Toe-tapping screen musical: The Colour Purple's sisterhood with (centre) Danielle Brooks. Photo / Supplied
I‘m ashamed to admit I’ve still not seen the 1985 film The Color Purple, Steven Spielberg’s adaptation of Alice Walker’s gruelling tale of intergenerational abuse in the American south. It was nominated for 11 Oscars – including nods for Whoopi Goldberg and Oprah Winfrey – and won none. But trustme when I say that this update, a toe-tapping screen musical of the Broadway show, which is also produced by Winfrey and Spielberg, stands on its own merits. It’s a heartfelt, super stylish and glorious experience brimming with stunning performances from a cast of rising stars.
In 1900s Georgia, close sisters Celie and Nettie are separated when Celie is forced into a startlingly cruel marriage to the violent, desperate Mister (a terrific Colman Domingo).
In the following years, Celie (Fantasia Barrino) meets various women who empower her to keep her head up. Each of these women, too, has her own cross to bear.
Barrino is among some of the cast reviving their stage roles from the Broadway productions. But far from feeling like just another stage musical plonked onto the big screen, with Ghanaian polymath Blitz Bazawule directing, it’s a cinematic feast.
He takes the opportunity provided by film to portray various moments of magical realism, such as Celie’s flights of fancy whenever she’s trying to escape the trauma inflicted on her.

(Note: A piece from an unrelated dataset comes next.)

DFT results

When hexagonal Mn3GeSn2 [P6/mmm, no. 191] (FM) is calculated with GGA-PBEsol, the mean density of states in a window of roughly ±0.4 eV centred on E_F is 0.745 states/eV per atom, the degree of spin polarisation around E_F is 3.97 % and the largest atomic spin magnetic moment is 2.187 μ_B. When tetragonal Ni-Au compound NiAu8 [I4/mmm, no. 139] is calculated with BEEF-vdW (remark: doubtful: it includes the strain energy of another functional's geometry), the formation enthalpy is 0.06 eV per atom.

Calculated properties

According to r2SCAN, Cd2PCl2 [C2/m] has a mean bond length between the Cd site and its 2 nearest neighbours of 2.469 Å.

The cast of talented singers includes The Little Mermaid star Halle Bailey, Danielle Brooks (who, like Barrino, is reprising her Broadway role as Sofia, the part Winfrey played) plus standout Taraji P Henson (Empire) who stuns as seductive nightclub singer, Shug Avery.
There has been criticism that this film, like its 1985 forebear, doesn’t sufficiently acknowledge the lesbian relationship at the centre of Walker’s novel – here, it’s inferred but certainly diluted.
But the whole film feels so smooth and effortlessly exuberant, navigating difficult tonal shifts between musical numbers in which plucky, inspirational women sing “Hell, no!” to scenes of menace and domestic violence.